TO DO
From the text on Friday demos below, list the three main things the demos do according to the section "What it fixes".

The case for Friday demos.

A weekly ritual that changed how we ship. The first one is always rough. That's the point.

We started doing Friday demos because a client asked us to.

That was three years ago. We've done it on every project since. The client who asked is still a client. The ritual stayed. The reasons we kept it are not the reasons we started it.

What a Friday demo actually is

Every Friday at 4pm IST, the project's lead engineer records a Loom. The recording shows what got built that week — not a polished presentation, not a slide deck, just the thing working in a browser or on a device. Then they share the staging URL. Then they write three sentences in Slack: what was shipped, what's next, what they need a decision on.

That's it. No ceremony. No decks. No "let me explain the architecture." Just the product, working, on a Friday afternoon.

The first one is always bad

The first Friday demo on any project is rough. The feature is half-done. The UI has placeholder text. Something breaks during the recording and the engineer does it again.

Good. That's the point.

The roughness is information. It tells the client what they're getting, at the pace they're getting it. It tells the team where the hard parts actually are versus where they thought the hard parts were. A polished first demo is a lie. A rough one is a contract.

What it fixes

Here's what Friday demos actually do that nobody talks about when they pitch Agile:

They force the team to have something to show. Work that can't be demoed is work that might not be real yet. The demo is a forcing function disguised as a communication tool.
They keep clients inside the build, not outside it. When a client has watched a staging URL every week for six weeks, they're not anxious about what's coming. They already know what's coming. They helped shape it.
They surface the wrong assumptions early. On the Midori Health project, week three's demo showed a care-tracking flow that worked perfectly in Jaipur with a fast connection and a 2024 iPhone. The client watched it and said, "our workers are in rural Maharashtra on Android phones from 2019." We redesigned the flow the following week. That conversation cost us four days. Having it at launch would have cost us four months.

RECORDS SUPPLIED
1. ordered Mg0.5Hg0.5Se (No. 8): LDA calculated energy gap 0.46 eV
2. HgMg2S2Te (No. 156): GGA-PBEsol calculated energy gap 0.19 eV
3. ordered Ga0.25Al0.75As0.5Sb0.5 (No. 6): HSE06@PBE calculated energy gap 1.37 eV
4. lithium tin bromide LiSnBr3 (No. 161): GW (G0W0 from r2SCAN) calculated energy gap 4.04 eV
5. thallium zinc fluoride Tl2ZnF4 (No. 139), (001) surface plane, film 6.9 angstroms in thickness: HSE calculated energy gap 5.15 eV
6. hafnium tantalum selenide Hf2TaSe6 (No. 148), sheet, 2 ML: HSE06+D3(BJ) calculated energy gap 0.00 eV
7. In3NP2 (Imm2): r²SCAN calculated energy gap 0.00 eV
8. ordered HgS0.4Se0.6 (No. 8): HSE calculated energy gap 0.00 eV
9. Rh5Sn intermetallic (No. 12), (010) surface plane, film 3.9 angstroms in thickness: r²SCAN calculated energy gap 0.00 eV
10. ruthenium silicide Ru2Si, (010) film, thickness of about 8 Å, with substitution of the outermost Ru by W: GGA-PBEsol calculated energy gap 0.00 eV
11. CsKNa2TeSe (Pm): LAK calculated energy gap 2.53 eV
12. Ag2Hg6BiSbO12 (R-3): r2SCAN+D3(BJ) calculated energy gap 0.64 eV
13. SrCaMgAsSb (Cmc21), (100) surface, 6.7 Å film: GGA-PBEsol calculated energy gap 0.27 eV
14. YIr3 intermetallic (No. 12): HSE calculated energy gap 0.00 eV; vs observed: YIr3 (R-3m): band gap 0 eV (a metal, no gap)
15. Zr2IrPtCu2Al2 (No. 115): HISS calculated energy gap 0.00 eV
16. ordered Zr0.25Ti0.75SiO4 (No. 5): HSE calculated energy gap 4.07 eV
17. calcium palladium arsenide Ca2Pd6As3 (No. 189): HSE calculated energy gap 0.00 eV
18. TaWS3Se (No. 6), sheet, 2 ML: LDA calculated energy gap 0.00 eV
19. Cd2Nb2O7 (C2/m): DD-r2SCANH calculated energy gap 5.77 eV
20. Pt2Sn intermetallic (No. 139), (100) surface plane, film 9.8 angstroms in thickness: HSEsol calculated energy gap 0.00 eV
21. TiMnRhCo intermetallic (No. 216), (110) surface plane, film 8.4 angstroms in thickness: AM05 (remark: doubtful) calculated energy gap 0.00 eV
22. europium vanadium oxide EuVO4, (001) film, thickness of about 11 Å, with substitution of the outermost O by Se: HSEsol (remark: doubtful: the run may have ended in a false, metastable or unconverged electronic or spin state) calculated energy gap 0.00 eV
23. CaGa2Sn intermetallic (No. 62), (001) surface plane, film 11.3 angstroms in thickness: HSE calculated energy gap 0.00 eV
24. InAl2P2As (No. 119), (100) surface plane, film 4.0 angstroms in thickness: BEEF-vdW calculated energy gap 2.10 eV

CoScTe & F$\bar{4}$3m, cubic & Boltzmann equation in r2SCAN & - & proportion of κ$_{L}$ due to wave-like phonon tunnelling at 300 K (Boltzmann equation, r2SCAN) 0.40 %; highest-to-lowest directional ratio of lattice thermal conductivity κ$_{l}$ at 300 K obtained by solving the BTE with r2SCAN force constants 1.00; r2SCAN BTE phonon thermal conductivity κ$_{ph}$ in the direction of poorest heat conduction at 300 K 15.01 W m⁻¹ K⁻¹; average phonon linewidth-to-frequency ratio at 300 K from the Boltzmann transport equation with r2SCAN 0.44 %; r2SCAN BTE lattice thermal conductivity at 300 K, averaged over x, y and z 15.01 W m⁻¹ K⁻¹ & - \\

RESPONSE FOR THIS EXERCISE
- They force the team to have something to show.
- They keep clients inside the build, not outside it.
- They surface the wrong assumptions early.